If your solution is invalid (e.g. if the tester tool can't successfully parse its content, or if it contains an unknown image ID), you will receive a score of 0.
Otherwise calculate the MAP (mean average precision) value by averaging the AP (average precision) score over several IOU threshold values. The process is explained here and here, also sample code is available on the first referred link. For calculating AP using a given threshold:
-
Sort the detected bounding boxes (BBs) in decreasing order of confidence. (In case of identical confidence values the order in which they appear in the solution file will be preserved.)
-
For each solution BB find the best matching one from the set of the ground truth BBs. Loop over the truth BBs, and:
-
Skip this BB if it was already matched with another solution BB.
-
Skip this BB if it belongs to a different ImageId than the solution BB.
-
Skip this BB if it belongs to a different SubjectId than the solution BB.
-
Otherwise calculate the IOU (Intersection over Union, Jaccard index) of the two BBs.
-
Note the truth BB which has the highest IOU score if this score is higher than the current threshold. Call this the ‘matching’ BB.
-
-
Now that we know whether for each solution BB we have a matching BB or not, we can calculate the AP score as described on the above referenced pages. We use the version of calculation in which AP is computed as the average of maximum precision at these 11 recall levels: [0.0, 0.1, 0.2, …, 0.9, 1.0]. An offline tester tool is provided that implements scoring. For the exact steps of scoring see its source code.

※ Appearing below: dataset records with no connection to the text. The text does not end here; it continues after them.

## GeSi (Cm), +3% [100] uniaxial strain, lateral dimensions fixed
GFN1-xTB (tight binding) results
theoretical direct band gap: 0.338 eV

## stishovite (SiO2) (P42/mnm), at 1.5 GPa
LDA results
theoretical direct band gap: 5.129 eV
measured: SiO2 (P42/mnm) at ambient pressure: optical gap 8.75 eV (single crystal, 290 K, optical absorption threshold)

## AlN<sub>3</sub>Sc<sub>2</sub> (I4/mmm), +2.4% (110) biaxial strain, out-of-plane dimension fixed
rev-vdW-DF2 results
theoretical direct band gap: 0.506 eV

## Cd<sub>3</sub>SeTe<sub>2</sub> (P3m1)
B3PW91 results
theoretical direct band gap: 1.256 eV

## hexagonal GST-225, -2% [11-20] uniaxial strain
optB88-vdW results
theoretical direct band gap: 0.394 eV
measured: unstrained Ge2Sb2Te5 (hexagonal, P-3m1): optical gap 0.5 eV

## Mo<sub>3</sub>O<sub>12</sub>W, 2D form, +2% in-plane uniaxial strain perpendicular to the shortest lattice vector, other dimensions fixed
HSEsol results
theoretical direct band gap: 1.886 eV

## 6H-SiC (P63mc)
WC results
theoretical direct band gap: 3.051 eV
measured: SiC (cubic, F-43m): smallest direct gap 6.0 eV (300 K)

## 2H-molybdenum(IV) telluride
GW (G0W0@PBE) results
theoretical direct band gap: 1.298 eV
measured: smallest direct gap 1.03 eV (room-temperature photoluminescence)

## InSb<sub>3</sub>Se<sub>3</sub>Te<sub>3</sub> (R3m)
PBE0 results
theoretical direct band gap: 1.184 eV

## CdHgZn2S4 (Cm), -3.6% biaxial strain in the (010) plane, other dimensions held
PBE0@PBE results
theoretical direct band gap: 2.776 eV

## lead zirconate titanate 50/50 (Pb<sub>2</sub>ZrTiO<sub>6</sub>) (P4mm)
PW91 results
theoretical direct band gap: 2.822 eV

## Ag<sub>6</sub>ClHS<sub>2</sub> (C2)
PBEsol results
theoretical direct band gap: 1.317 eV

## CsLiO (P6<sub>3</sub>/mmc)
LDA results
theoretical direct band gap: 1.901 eV

## zinc-blende ZnS, -3.6% (001) biaxial strain, out-of-plane dimension fixed
LDA results
theoretical direct band gap: 2.348 eV
measured: unstrained ZnS (sphalerite, F-43m): band gap 3.7 eV (0 K)

## BaGa<sub>4</sub>SrTe<sub>8</sub> (C2), +1.5% [001] uniaxial strain, lateral dimensions fixed
HSE06@PBE results
theoretical direct band gap: 1.274 eV

## Ba<sub>2</sub>O<sub>6</sub>SnTi (P4mm), -1% (001) biaxial strain
HSEsol results
theoretical direct band gap: 4.421 eV

## GeSb<sub>2</sub>Se<sub>4</sub>, 2D form
HSE06@PBE results
theoretical direct band gap: 0.763 eV

## Br<sub>6</sub>CdCs<sub>2</sub>Pb (Fm-3m), +1% (001) biaxial strain
PBE+D3(BJ) results
theoretical direct band gap: 2.452 eV

## AsO<sub>6</sub>PbSb (P-31c), +2.4% (0001) biaxial strain
HSE06@PBE results
theoretical direct band gap: 3.151 eV

## magnesium silicon nitride (MgSiN<sub>2</sub>) (P3m1)
GW (G0W0@PBE) results
theoretical direct band gap: 3.030 eV
measured: MgSiN2 (Pna21): smallest direct gap 6.35 eV (film, optical transmittance)

## KLiNb<sub>2</sub>O<sub>6</sub> (R32)
PBE results
theoretical direct band gap: 2.010 eV

## MoSe<sub>2</sub>Te<sub>2</sub>W (P3m1), under 0.5 GPa
HSE06@PBE results
theoretical direct band gap: 1.783 eV

## Mo<sub>2</sub>S<sub>3</sub>Se (P3m1), sheared by +2.4% between the [11-20] and [0001] axes
HSE06@PBE results
theoretical direct band gap: 1.963 eV

## MgO<sub>2</sub>Zn (R-3m), +3% [11-20] uniaxial strain
PBE0 results
theoretical direct band gap: 4.678 eV
measured: MgO2Zn (alloy, P63mc): band gap 4.5 eV (film)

MAP is calculated as the average of AP scores corresponding to these 10 IOU threshold values: [0.50, 0.55, 0.60, … , 0.95].
Finally your score is calculated as 100 * MAP.
Final testing
This section describes the final testing work flow and the requirements against the /code folder of your submission. You may ignore this section until you decide you start to prepare your system for final testing.
To be able to successfully submit your system for final testing, some familiarity with Docker is required. If you have not used this technology before then you may first check this page and other learning material linked from there. To install docker follow these instructions. In this contest it is very likely that you will work with GPU-accelerated systems, see how to install Nvidia-docker here.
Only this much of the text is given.